▶ Problem to work on
According to the text on vortex states and magnetization, at what cooling rate were the curves in figure 3(a) measured?

▶ Text
- - - - -
In a system with complex interactions (vortex-pinning, vortex–vortex, thermal fluctuations), memory effects often appear [2528]. We have found that the PME only appears when cooling down the sample at sufficiently high cooling rate (5 K min–1). At small cooling rate (0.03 K min–1), the extra flux trapped through surface superconductivity has enough time to escape from the sample interior due to flux diffusion, resulting in a stable and more ordered vortex state at low temperatures. Thus when increasing the temperature, there will be no extra magnetic flux expelled from the sample and the anomalous dip below ${T}_{{\rm{c}}}$ disappears. In figure 3(a) we show the magnetization measured with both decreasing and increasing temperature at 0.03 K min–1. The M(T) curves measured while sweeping up the temperature overlap, and no magnetization dip is observed. The hysteresis of SFCC and SFCW curves indicates that with decreasing temperature the trapped magnetic flux is gradually expelled from the sample.

Figure 3.
- - - - -
▶ Data for review
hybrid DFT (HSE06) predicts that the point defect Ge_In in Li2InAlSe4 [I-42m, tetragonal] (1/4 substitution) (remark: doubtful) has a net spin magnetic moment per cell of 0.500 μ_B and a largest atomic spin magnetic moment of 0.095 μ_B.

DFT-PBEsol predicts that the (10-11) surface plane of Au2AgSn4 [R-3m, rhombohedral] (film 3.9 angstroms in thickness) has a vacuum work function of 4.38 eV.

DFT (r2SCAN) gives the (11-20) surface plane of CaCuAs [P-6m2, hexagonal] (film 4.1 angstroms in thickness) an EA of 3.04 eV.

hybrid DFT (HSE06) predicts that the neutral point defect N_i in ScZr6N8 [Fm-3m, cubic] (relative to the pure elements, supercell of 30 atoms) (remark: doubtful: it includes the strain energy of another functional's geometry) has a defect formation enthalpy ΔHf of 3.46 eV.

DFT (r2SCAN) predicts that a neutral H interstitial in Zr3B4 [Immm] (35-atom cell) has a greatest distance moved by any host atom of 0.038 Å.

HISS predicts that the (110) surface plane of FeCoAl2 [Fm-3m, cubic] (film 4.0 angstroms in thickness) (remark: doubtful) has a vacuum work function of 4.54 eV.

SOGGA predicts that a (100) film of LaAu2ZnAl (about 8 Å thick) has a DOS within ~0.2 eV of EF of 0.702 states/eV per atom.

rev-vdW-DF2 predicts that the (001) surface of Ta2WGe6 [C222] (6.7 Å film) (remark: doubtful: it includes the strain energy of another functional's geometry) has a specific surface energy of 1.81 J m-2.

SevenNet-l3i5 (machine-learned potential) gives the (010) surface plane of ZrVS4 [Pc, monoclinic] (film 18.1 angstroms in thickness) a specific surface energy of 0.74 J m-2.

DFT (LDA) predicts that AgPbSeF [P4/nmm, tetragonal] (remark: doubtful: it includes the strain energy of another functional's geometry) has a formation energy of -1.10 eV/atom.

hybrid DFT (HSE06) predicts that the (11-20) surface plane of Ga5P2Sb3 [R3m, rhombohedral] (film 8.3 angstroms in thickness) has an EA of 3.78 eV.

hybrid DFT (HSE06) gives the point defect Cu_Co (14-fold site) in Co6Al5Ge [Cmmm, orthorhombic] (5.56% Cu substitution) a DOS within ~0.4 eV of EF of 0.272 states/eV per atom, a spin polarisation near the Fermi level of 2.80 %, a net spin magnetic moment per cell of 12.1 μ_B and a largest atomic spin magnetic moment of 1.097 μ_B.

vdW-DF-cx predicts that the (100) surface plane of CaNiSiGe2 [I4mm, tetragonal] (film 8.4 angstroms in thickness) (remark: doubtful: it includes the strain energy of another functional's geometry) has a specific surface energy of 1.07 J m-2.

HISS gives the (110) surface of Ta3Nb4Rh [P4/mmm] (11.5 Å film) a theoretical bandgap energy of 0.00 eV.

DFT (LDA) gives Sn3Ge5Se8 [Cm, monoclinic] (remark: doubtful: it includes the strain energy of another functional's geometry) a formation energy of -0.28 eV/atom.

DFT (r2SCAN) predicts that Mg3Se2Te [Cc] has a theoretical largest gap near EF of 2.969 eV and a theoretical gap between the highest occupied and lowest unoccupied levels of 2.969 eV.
- - - - -
▶ Written solution
0.03 K min–1